■ Provided passage ■

All of lore.kernel.org
 help / color / mirror / Atom feed
From: Jeff Liu <jeff.liu@oracle.com>
To: Richard Yao <ryao@gentoo.org>
Cc: Mark Fasheh <mfasheh@suse.com>,
	linux-kernel@vger.kernel.org, kernel@gentoo.org,
	linux-fsdevel@vger.kernel.org,
	Ocfs2-Devel <ocfs2-devel@oss.oracle.com>
Subject: [Ocfs2-devel] [PATCH 1/2] ocfs2: Fix llseek() semantics and do some cleanup
Date: Sat, 15 Jun 2013 13:09:18 +0800	[thread overview]
Message-ID: <51BBF6FE.6080502@oracle.com> (raw)
In-Reply-To: <1371237814-59365-2-git-send-email-ryao@gentoo.org>

[Add ocfs2-devel to CC-list]

Hello Richard,

Thanks for your patch.

On 06/15/2013 03:23 AM, Richard Yao wrote:

> There are multiple issues with the custom llseek implemented in ocfs2 for
> implementing SEEK_HOLE/SEEK_DATA.
> 
> 1. It takes the inode->i_mutex lock before calling generic_file_llseek(), which
> is unnecessary.

■ Instructions for the task ■
According to the ocfs2 llseek() email above, which lock does the custom llseek take before calling generic_file_llseek()?

■ Data section ■
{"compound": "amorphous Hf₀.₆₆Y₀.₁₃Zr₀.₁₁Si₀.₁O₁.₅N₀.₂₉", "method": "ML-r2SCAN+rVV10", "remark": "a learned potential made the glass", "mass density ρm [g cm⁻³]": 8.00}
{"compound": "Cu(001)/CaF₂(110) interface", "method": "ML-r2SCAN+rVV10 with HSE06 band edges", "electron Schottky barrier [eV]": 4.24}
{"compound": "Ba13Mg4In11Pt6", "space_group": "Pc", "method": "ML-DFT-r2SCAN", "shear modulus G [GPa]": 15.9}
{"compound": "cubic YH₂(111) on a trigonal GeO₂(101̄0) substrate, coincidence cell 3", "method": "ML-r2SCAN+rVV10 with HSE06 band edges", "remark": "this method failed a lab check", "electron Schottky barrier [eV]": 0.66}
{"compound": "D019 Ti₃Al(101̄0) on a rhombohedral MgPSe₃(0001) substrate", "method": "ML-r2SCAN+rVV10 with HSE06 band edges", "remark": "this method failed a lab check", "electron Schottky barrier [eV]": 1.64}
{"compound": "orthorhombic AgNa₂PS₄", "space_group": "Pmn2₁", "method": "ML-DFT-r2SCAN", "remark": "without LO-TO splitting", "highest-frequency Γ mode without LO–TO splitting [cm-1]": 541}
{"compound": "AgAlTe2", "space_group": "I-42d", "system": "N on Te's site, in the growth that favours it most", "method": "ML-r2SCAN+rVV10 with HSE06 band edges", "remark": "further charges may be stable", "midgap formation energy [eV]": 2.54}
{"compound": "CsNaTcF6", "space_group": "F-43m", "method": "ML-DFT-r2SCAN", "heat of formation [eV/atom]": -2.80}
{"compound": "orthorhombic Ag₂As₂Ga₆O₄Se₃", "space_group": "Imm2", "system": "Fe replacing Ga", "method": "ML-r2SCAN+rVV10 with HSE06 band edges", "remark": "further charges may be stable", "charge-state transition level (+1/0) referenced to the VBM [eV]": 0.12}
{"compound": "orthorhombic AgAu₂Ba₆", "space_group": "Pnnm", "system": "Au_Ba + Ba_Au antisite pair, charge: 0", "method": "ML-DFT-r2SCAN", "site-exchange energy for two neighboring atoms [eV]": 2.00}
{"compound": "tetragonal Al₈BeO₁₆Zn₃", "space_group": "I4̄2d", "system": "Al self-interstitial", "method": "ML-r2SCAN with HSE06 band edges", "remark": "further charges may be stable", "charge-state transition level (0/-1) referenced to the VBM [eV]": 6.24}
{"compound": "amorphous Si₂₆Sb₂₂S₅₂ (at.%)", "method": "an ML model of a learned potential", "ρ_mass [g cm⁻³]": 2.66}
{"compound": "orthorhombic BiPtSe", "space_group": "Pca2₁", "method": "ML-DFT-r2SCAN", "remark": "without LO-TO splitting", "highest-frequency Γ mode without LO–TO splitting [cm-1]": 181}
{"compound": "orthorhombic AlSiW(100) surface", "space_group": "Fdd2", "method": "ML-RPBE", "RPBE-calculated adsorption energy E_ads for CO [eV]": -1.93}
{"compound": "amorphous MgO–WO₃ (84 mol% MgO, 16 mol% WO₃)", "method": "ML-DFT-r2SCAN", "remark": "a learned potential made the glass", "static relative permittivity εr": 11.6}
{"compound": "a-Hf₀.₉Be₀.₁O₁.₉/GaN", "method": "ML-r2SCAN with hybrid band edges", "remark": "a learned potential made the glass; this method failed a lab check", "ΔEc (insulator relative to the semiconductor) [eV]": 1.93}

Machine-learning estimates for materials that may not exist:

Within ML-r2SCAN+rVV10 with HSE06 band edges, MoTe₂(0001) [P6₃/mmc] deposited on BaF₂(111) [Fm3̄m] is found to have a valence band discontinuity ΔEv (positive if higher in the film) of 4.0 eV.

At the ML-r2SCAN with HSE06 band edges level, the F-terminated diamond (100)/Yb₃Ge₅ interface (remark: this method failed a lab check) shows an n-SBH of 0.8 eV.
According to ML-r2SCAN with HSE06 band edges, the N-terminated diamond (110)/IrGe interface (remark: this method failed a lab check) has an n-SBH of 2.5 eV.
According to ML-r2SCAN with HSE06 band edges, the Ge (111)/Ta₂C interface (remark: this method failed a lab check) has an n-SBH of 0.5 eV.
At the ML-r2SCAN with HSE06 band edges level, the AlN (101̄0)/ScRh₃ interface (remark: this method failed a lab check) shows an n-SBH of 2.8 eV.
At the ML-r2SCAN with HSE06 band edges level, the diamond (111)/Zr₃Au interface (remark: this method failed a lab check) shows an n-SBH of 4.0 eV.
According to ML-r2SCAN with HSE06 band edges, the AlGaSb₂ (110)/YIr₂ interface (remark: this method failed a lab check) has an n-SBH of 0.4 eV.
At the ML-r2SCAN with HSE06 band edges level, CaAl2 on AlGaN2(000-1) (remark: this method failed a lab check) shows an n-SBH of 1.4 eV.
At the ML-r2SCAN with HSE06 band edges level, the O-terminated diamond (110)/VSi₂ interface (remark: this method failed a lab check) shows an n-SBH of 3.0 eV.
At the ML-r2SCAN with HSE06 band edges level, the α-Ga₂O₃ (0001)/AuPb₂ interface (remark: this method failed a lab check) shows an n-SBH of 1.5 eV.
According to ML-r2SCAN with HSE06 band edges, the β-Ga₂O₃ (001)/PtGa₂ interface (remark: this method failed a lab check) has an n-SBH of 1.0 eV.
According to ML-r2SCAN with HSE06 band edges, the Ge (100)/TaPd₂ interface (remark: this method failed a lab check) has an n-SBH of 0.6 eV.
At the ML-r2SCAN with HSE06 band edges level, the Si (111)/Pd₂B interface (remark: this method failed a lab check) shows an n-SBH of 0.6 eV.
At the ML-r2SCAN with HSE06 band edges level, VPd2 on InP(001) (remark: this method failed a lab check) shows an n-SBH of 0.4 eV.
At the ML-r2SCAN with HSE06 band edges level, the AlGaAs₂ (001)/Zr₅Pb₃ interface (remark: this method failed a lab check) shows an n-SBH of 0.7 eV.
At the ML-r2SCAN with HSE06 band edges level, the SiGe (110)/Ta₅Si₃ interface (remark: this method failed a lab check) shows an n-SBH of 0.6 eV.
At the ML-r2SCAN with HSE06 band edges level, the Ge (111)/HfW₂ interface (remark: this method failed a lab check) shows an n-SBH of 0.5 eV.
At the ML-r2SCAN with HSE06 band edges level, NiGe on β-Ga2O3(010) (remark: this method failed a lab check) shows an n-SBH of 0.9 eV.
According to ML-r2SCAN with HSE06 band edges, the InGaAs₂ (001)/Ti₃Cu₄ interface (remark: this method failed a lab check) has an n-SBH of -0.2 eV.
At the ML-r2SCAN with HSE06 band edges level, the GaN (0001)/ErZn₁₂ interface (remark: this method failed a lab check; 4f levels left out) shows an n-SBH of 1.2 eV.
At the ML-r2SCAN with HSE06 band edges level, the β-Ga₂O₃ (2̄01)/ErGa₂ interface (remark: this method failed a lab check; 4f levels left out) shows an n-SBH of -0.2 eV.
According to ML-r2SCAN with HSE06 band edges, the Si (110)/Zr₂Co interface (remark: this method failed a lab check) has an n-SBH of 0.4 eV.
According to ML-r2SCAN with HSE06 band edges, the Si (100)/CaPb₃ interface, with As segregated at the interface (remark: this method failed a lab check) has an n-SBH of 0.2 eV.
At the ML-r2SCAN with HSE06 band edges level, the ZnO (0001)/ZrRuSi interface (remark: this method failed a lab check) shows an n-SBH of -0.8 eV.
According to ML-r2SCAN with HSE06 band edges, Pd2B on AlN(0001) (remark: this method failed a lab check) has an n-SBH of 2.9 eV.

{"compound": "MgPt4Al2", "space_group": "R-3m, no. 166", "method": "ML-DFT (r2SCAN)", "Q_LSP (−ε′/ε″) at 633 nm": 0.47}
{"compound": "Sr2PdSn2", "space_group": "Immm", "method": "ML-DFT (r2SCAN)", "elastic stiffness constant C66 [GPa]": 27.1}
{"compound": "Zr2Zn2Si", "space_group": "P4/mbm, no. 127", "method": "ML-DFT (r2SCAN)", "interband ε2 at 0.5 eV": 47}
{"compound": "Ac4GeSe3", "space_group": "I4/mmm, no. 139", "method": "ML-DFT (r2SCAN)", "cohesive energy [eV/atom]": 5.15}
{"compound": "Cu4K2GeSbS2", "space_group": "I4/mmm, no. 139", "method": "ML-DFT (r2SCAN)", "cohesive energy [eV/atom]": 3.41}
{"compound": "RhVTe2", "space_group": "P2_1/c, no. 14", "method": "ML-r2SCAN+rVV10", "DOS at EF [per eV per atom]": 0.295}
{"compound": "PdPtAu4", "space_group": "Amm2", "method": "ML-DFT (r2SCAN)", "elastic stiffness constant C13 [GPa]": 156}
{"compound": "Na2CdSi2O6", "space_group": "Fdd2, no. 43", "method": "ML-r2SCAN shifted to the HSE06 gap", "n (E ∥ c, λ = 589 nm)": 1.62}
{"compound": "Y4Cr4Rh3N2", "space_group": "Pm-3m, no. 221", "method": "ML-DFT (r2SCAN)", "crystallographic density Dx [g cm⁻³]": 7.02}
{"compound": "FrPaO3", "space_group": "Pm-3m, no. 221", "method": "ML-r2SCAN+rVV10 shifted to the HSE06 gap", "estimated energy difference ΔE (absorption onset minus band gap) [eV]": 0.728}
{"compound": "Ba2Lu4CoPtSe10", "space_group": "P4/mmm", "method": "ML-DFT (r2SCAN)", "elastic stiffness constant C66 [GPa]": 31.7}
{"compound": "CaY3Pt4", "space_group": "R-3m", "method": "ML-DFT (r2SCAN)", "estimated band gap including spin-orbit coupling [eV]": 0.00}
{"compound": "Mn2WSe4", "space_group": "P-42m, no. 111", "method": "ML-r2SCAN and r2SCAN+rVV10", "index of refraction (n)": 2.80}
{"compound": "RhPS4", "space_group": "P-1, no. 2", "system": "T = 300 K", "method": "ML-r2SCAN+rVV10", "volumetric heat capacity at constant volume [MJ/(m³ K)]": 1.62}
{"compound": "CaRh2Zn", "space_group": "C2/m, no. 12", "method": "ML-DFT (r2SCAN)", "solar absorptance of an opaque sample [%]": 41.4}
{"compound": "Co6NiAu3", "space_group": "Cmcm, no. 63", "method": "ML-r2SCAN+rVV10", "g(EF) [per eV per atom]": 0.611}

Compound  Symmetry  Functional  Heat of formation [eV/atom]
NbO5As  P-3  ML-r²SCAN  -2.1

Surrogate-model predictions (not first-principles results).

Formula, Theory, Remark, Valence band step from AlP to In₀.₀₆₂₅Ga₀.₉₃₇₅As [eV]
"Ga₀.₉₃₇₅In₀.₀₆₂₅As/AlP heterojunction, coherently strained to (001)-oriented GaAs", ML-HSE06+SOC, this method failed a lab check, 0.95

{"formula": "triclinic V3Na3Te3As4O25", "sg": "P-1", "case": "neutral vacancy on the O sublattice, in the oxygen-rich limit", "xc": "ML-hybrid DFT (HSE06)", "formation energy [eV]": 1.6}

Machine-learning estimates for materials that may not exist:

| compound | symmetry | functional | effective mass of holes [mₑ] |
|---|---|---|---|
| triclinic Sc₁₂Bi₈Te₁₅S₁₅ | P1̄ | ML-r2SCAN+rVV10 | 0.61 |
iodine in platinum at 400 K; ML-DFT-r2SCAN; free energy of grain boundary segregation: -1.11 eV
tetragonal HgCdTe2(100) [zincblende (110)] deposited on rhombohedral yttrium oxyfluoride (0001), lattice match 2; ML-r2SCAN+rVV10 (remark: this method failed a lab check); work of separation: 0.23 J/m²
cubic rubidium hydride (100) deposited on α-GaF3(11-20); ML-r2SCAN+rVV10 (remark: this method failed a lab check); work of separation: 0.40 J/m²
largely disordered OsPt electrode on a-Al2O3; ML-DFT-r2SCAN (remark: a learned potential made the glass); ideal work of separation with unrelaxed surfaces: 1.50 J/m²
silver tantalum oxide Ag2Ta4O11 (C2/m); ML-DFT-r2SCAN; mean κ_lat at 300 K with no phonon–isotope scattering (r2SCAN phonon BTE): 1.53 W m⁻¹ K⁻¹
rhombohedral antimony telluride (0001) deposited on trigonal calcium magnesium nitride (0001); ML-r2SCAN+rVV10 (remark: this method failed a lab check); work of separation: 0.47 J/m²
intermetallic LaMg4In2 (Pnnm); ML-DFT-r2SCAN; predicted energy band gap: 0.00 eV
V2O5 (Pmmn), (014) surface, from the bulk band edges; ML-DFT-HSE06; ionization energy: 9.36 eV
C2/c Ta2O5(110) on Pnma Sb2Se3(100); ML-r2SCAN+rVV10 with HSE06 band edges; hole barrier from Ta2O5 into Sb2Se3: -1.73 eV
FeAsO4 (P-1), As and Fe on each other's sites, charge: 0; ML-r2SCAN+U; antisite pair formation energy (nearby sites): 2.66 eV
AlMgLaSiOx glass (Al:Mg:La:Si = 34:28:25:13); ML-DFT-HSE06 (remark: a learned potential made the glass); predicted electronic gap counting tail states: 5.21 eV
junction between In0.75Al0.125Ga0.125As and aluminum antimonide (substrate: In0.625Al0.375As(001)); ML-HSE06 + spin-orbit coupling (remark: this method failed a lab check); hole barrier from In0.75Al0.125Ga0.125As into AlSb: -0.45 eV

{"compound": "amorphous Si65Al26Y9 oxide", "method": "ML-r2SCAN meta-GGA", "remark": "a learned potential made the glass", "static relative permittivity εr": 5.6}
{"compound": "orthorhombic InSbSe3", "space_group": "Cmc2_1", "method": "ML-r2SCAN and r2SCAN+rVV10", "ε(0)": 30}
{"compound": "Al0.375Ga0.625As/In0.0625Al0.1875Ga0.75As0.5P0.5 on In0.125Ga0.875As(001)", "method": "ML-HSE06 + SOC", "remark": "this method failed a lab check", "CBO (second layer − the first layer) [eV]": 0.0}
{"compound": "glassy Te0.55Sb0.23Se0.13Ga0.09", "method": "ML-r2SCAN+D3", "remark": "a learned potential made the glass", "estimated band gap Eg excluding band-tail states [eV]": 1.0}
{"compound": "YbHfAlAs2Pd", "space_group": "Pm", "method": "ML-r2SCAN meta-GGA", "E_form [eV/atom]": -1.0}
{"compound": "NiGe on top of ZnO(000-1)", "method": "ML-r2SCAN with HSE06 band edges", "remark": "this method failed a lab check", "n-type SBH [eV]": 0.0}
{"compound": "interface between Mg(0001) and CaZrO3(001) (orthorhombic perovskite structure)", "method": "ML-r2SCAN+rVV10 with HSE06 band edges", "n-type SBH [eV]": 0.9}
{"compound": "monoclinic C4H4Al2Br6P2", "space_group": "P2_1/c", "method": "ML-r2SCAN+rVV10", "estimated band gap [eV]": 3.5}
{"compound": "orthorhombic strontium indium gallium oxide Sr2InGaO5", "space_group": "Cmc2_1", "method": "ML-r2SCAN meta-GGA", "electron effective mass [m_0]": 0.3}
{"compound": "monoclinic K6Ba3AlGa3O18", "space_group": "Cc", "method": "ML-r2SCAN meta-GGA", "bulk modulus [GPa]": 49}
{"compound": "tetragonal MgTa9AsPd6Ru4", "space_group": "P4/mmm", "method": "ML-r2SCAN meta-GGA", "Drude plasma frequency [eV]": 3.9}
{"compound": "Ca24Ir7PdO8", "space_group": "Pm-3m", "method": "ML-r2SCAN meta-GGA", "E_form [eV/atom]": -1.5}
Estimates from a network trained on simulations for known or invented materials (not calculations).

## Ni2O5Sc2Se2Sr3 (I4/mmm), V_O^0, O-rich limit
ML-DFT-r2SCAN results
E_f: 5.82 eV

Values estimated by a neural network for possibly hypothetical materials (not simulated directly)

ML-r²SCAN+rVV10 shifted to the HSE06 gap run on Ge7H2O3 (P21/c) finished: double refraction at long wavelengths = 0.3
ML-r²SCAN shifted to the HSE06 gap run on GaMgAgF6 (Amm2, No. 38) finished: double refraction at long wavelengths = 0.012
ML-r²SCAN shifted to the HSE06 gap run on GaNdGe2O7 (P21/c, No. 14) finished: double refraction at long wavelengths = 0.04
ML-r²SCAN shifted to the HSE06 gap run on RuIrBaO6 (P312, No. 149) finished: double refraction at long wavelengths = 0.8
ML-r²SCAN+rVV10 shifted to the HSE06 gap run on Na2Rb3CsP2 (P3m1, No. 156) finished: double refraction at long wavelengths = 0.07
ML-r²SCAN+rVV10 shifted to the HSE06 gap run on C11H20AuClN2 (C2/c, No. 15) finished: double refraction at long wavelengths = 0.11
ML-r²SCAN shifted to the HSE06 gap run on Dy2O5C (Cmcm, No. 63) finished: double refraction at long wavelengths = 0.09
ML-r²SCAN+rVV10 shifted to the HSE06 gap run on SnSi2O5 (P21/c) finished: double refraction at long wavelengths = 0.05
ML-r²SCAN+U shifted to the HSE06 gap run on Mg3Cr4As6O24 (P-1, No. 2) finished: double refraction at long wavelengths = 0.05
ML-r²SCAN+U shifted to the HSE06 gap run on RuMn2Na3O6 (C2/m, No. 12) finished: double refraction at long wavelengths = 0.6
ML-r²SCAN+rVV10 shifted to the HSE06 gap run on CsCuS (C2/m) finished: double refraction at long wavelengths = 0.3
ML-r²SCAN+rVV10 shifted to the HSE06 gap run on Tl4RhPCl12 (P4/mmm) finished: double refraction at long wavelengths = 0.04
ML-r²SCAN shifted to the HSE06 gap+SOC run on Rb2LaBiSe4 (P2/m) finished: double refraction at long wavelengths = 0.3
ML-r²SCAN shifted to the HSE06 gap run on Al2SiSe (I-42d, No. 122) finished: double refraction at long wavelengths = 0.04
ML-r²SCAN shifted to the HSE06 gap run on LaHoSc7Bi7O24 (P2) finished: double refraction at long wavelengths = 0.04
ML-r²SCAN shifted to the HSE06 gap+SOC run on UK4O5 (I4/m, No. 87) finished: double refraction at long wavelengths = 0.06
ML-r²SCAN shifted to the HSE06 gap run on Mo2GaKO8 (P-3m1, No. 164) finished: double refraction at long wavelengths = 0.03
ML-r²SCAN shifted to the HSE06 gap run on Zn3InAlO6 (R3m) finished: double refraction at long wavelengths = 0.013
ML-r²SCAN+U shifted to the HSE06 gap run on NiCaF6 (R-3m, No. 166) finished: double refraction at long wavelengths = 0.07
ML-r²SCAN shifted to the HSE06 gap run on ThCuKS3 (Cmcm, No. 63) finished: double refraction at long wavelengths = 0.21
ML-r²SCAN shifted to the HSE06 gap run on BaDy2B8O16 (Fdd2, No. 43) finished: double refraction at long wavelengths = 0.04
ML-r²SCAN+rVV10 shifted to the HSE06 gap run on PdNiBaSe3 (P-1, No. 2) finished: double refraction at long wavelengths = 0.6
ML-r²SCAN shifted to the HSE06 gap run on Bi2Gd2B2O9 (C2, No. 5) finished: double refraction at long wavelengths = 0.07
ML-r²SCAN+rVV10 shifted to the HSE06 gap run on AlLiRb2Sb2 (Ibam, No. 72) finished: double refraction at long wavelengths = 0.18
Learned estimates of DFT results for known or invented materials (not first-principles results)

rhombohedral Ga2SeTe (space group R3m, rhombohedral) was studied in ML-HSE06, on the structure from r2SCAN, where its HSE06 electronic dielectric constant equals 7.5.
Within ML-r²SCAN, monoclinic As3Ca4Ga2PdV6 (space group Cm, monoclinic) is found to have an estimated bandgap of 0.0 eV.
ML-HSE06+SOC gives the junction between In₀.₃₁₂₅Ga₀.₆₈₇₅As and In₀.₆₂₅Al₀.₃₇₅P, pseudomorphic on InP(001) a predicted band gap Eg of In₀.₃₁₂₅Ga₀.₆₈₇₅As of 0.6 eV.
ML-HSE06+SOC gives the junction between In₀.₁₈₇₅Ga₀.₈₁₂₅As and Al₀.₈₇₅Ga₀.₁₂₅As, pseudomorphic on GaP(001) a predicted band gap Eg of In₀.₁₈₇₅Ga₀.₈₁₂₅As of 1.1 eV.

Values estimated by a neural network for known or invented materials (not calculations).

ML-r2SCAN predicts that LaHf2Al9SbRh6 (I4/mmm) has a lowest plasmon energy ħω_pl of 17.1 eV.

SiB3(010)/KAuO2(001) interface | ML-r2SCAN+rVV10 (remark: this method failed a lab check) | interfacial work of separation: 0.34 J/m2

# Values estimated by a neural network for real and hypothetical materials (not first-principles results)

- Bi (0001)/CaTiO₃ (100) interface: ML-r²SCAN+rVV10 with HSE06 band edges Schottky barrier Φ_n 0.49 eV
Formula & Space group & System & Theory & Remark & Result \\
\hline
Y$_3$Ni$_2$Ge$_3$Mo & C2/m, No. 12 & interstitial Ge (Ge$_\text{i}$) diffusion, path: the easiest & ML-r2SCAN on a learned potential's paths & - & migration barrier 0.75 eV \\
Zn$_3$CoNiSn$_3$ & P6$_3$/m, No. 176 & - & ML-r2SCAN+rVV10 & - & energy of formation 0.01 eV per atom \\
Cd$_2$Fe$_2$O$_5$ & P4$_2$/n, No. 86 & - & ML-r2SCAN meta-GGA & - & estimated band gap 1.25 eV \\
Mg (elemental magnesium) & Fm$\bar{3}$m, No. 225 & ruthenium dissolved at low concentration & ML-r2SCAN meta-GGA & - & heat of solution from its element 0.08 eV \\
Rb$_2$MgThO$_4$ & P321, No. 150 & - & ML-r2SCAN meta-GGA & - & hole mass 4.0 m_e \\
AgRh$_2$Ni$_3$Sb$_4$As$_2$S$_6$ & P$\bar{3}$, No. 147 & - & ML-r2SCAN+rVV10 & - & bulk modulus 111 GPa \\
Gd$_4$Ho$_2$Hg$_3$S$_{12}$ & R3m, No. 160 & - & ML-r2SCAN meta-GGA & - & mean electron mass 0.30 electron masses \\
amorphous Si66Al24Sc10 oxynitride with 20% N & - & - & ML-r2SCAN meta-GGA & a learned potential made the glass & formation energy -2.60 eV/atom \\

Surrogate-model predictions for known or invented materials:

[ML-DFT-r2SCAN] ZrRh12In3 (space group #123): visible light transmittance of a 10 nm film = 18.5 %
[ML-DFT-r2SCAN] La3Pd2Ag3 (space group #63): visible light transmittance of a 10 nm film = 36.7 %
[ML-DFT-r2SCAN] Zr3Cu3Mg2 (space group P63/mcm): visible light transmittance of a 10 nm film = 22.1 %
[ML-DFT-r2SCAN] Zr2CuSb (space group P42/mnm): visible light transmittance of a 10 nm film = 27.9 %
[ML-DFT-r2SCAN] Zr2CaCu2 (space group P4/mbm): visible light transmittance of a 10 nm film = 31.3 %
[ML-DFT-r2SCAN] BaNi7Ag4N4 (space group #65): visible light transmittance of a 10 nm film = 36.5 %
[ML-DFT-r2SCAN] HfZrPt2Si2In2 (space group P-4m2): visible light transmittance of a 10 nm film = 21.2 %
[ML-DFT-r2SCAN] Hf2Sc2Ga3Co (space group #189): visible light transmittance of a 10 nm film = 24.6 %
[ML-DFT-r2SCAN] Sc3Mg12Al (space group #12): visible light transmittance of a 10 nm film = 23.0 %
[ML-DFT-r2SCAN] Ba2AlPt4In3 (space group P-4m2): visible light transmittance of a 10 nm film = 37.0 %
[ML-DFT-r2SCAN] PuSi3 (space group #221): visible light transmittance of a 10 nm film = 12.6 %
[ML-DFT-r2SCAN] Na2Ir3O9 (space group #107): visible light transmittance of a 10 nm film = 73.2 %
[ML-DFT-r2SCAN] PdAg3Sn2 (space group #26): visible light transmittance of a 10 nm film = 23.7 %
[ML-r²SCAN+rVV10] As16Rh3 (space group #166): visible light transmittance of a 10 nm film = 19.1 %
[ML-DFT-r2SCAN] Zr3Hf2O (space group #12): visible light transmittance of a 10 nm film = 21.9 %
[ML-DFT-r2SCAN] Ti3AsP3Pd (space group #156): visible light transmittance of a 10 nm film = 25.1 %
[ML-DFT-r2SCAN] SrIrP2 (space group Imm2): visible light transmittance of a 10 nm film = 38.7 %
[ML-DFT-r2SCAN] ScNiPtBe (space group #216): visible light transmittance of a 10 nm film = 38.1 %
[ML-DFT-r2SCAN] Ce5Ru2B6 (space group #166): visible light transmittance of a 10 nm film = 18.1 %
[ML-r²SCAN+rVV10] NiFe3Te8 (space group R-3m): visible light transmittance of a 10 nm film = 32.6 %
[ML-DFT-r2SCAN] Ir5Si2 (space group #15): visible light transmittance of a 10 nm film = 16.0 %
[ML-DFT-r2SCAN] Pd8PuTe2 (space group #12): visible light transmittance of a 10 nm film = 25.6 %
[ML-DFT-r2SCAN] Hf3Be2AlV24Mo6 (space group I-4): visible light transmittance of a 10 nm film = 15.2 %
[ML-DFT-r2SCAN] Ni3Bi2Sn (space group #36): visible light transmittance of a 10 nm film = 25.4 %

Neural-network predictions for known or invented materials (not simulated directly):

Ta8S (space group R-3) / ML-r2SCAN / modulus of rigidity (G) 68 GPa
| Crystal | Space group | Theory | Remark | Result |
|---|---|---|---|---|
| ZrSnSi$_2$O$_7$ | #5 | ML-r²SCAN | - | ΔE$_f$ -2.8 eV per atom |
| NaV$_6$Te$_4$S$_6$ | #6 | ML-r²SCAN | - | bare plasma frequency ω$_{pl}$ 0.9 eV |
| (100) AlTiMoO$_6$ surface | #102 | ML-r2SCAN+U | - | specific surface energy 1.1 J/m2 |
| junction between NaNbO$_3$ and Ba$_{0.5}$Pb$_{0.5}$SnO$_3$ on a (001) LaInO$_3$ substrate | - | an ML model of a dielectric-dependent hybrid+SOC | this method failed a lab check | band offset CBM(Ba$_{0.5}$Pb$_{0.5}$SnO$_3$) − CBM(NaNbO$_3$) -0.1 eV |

■ Written reply ■
The inode->i_mutex lock.